> _The problem_
Write out the whole listing exactly as it stands.

> _Supplied information_
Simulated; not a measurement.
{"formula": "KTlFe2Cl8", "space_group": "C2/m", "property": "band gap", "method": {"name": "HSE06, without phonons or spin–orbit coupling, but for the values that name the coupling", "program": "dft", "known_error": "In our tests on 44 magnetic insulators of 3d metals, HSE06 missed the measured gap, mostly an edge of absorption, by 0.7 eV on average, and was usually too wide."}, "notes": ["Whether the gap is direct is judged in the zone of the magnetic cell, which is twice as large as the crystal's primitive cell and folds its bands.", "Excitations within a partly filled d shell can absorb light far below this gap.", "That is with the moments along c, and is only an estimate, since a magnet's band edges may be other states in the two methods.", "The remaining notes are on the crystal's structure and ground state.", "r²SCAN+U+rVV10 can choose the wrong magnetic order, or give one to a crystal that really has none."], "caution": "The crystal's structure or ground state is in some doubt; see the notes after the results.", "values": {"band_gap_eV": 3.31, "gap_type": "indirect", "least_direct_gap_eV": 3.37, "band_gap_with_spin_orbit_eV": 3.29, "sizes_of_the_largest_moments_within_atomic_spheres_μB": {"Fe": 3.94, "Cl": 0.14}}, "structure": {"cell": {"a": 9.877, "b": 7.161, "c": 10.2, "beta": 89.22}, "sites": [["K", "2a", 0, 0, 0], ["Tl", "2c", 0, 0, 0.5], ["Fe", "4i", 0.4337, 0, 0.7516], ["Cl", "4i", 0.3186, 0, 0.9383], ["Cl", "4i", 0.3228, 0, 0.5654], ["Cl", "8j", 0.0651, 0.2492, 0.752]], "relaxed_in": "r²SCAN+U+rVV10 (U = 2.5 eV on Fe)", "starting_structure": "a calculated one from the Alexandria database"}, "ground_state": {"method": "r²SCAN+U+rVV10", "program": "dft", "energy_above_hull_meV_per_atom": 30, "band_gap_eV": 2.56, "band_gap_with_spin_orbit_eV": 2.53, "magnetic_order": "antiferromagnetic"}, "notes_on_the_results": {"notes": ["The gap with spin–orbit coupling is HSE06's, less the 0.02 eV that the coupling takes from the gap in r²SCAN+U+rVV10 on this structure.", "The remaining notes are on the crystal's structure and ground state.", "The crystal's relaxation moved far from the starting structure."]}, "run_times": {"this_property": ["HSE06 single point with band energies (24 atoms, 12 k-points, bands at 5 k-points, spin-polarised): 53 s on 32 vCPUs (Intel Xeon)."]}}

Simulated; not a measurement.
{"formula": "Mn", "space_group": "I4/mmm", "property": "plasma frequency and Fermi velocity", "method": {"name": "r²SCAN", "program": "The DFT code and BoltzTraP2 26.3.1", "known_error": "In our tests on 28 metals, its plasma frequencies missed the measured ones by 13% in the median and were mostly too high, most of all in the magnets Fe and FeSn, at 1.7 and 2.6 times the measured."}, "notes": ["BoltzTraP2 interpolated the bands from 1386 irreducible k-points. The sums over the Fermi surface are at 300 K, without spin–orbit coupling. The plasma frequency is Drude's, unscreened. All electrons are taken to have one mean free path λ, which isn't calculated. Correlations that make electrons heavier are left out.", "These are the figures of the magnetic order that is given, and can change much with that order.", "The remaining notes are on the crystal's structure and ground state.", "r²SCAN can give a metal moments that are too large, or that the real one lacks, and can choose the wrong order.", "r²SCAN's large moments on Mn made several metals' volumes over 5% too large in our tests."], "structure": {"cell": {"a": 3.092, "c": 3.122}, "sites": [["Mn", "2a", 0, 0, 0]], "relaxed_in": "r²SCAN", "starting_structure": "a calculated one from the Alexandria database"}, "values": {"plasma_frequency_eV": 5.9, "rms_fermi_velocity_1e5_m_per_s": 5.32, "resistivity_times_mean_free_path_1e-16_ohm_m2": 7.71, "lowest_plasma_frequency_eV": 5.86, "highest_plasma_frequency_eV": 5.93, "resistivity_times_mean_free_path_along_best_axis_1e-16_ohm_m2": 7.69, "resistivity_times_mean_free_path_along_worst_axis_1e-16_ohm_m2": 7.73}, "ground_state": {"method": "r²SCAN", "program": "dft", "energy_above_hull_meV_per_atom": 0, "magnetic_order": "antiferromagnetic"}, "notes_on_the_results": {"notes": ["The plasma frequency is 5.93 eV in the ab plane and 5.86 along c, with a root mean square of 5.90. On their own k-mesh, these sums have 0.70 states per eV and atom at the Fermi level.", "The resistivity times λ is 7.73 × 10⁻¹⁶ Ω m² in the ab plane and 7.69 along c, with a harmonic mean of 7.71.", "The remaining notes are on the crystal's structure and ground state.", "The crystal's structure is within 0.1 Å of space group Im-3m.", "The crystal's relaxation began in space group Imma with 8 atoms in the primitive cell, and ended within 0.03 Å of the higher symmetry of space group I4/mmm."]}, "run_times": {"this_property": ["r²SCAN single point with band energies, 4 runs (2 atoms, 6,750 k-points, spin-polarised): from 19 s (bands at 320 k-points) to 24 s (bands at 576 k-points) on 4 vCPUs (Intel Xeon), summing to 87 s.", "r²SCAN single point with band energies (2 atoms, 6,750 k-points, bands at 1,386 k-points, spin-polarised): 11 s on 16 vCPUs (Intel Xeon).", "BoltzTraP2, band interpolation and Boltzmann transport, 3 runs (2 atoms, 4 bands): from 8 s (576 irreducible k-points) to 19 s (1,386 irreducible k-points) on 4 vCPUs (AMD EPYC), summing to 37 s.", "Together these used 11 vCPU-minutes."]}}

> _Finished task_
Simulated; not a measurement.
{"formula": "KTlFe2Cl8", "space_group": "C2/m", "property": "band gap", "method": {"name": "HSE06, without phonons or spin–orbit coupling, but for the values that name the coupling", "program": "dft", "known_error": "In our tests on 44 magnetic insulators of 3d metals, HSE06 missed the measured gap, mostly an edge of absorption, by 0.7 eV on average, and was usually too wide."}, "notes": ["Whether the gap is direct is judged in the zone of the magnetic cell, which is twice as large as the crystal's primitive cell and folds its bands.", "Excitations within a partly filled d shell can absorb light far below this gap.", "That is with the moments along c, and is only an estimate, since a magnet's band edges may be other states in the two methods.", "The remaining notes are on the crystal's structure and ground state.", "r²SCAN+U+rVV10 can choose the wrong magnetic order, or give one to a crystal that really has none."], "caution": "The crystal's structure or ground state is in some doubt; see the notes after the results.", "values": {"band_gap_eV": 3.31, "gap_type": "indirect", "least_direct_gap_eV": 3.37, "band_gap_with_spin_orbit_eV": 3.29, "sizes_of_the_largest_moments_within_atomic_spheres_μB": {"Fe": 3.94, "Cl": 0.14}}, "structure": {"cell": {"a": 9.877, "b": 7.161, "c": 10.2, "beta": 89.22}, "sites": [["K", "2a", 0, 0, 0], ["Tl", "2c", 0, 0, 0.5], ["Fe", "4i", 0.4337, 0, 0.7516], ["Cl", "4i", 0.3186, 0, 0.9383], ["Cl", "4i", 0.3228, 0, 0.5654], ["Cl", "8j", 0.0651, 0.2492, 0.752]], "relaxed_in": "r²SCAN+U+rVV10 (U = 2.5 eV on Fe)", "starting_structure": "a calculated one from the Alexandria database"}, "ground_state": {"method": "r²SCAN+U+rVV10", "program": "dft", "energy_above_hull_meV_per_atom": 30, "band_gap_eV": 2.56, "band_gap_with_spin_orbit_eV": 2.53, "magnetic_order": "antiferromagnetic"}, "notes_on_the_results": {"notes": ["The gap with spin–orbit coupling is HSE06's, less the 0.02 eV that the coupling takes from the gap in r²SCAN+U+rVV10 on this structure.", "The remaining notes are on the crystal's structure and ground state.", "The crystal's relaxation moved far from the starting structure."]}, "run_times": {"this_property": ["HSE06 single point with band energies (24 atoms, 12 k-points, bands at 5 k-points, spin-polarised): 53 s on 32 vCPUs (Intel Xeon)."]}}

Simulated; not a measurement.
{"formula": "Mn", "space_group": "I4/mmm", "property": "plasma frequency and Fermi velocity", "method": {"name": "r²SCAN", "program": "The DFT code and BoltzTraP2 26.3.1", "known_error": "In our tests on 28 metals, its plasma frequencies missed the measured ones by 13% in the median and were mostly too high, most of all in the magnets Fe and FeSn, at 1.7 and 2.6 times the measured."}, "notes": ["BoltzTraP2 interpolated the bands from 1386 irreducible k-points. The sums over the Fermi surface are at 300 K, without spin–orbit coupling. The plasma frequency is Drude's, unscreened. All electrons are taken to have one mean free path λ, which isn't calculated. Correlations that make electrons heavier are left out.", "These are the figures of the magnetic order that is given, and can change much with that order.", "The remaining notes are on the crystal's structure and ground state.", "r²SCAN can give a metal moments that are too large, or that the real one lacks, and can choose the wrong order.", "r²SCAN's large moments on Mn made several metals' volumes over 5% too large in our tests."], "structure": {"cell": {"a": 3.092, "c": 3.122}, "sites": [["Mn", "2a", 0, 0, 0]], "relaxed_in": "r²SCAN", "starting_structure": "a calculated one from the Alexandria database"}, "values": {"plasma_frequency_eV": 5.9, "rms_fermi_velocity_1e5_m_per_s": 5.32, "resistivity_times_mean_free_path_1e-16_ohm_m2": 7.71, "lowest_plasma_frequency_eV": 5.86, "highest_plasma_frequency_eV": 5.93, "resistivity_times_mean_free_path_along_best_axis_1e-16_ohm_m2": 7.69, "resistivity_times_mean_free_path_along_worst_axis_1e-16_ohm_m2": 7.73}, "ground_state": {"method": "r²SCAN", "program": "dft", "energy_above_hull_meV_per_atom": 0, "magnetic_order": "antiferromagnetic"}, "notes_on_the_results": {"notes": ["The plasma frequency is 5.93 eV in the ab plane and 5.86 along c, with a root mean square of 5.90. On their own k-mesh, these sums have 0.70 states per eV and atom at the Fermi level.", "The resistivity times λ is 7.73 × 10⁻¹⁶ Ω m² in the ab plane and 7.69 along c, with a harmonic mean of 7.71.", "The remaining notes are on the crystal's structure and ground state.", "The crystal's structure is within 0.1 Å of space group Im-3m.", "The crystal's relaxation began in space group Imma with 8 atoms in the primitive cell, and ended within 0.03 Å of the higher symmetry of space group I4/mmm."]}, "run_times": {"this_property": ["r²SCAN single point with band energies, 4 runs (2 atoms, 6,750 k-points, spin-polarised): from 19 s (bands at 320 k-points) to 24 s (bands at 576 k-points) on 4 vCPUs (Intel Xeon), summing to 87 s.", "r²SCAN single point with band energies (2 atoms, 6,750 k-points, bands at 1,386 k-points, spin-polarised): 11 s on 16 vCPUs (Intel Xeon).", "BoltzTraP2, band interpolation and Boltzmann transport, 3 runs (2 atoms, 4 bands): from 8 s (576 irreducible k-points) to 19 s (1,386 irreducible k-points) on 4 vCPUs (AMD EPYC), summing to 37 s.", "Together these used 11 vCPU-minutes."]}}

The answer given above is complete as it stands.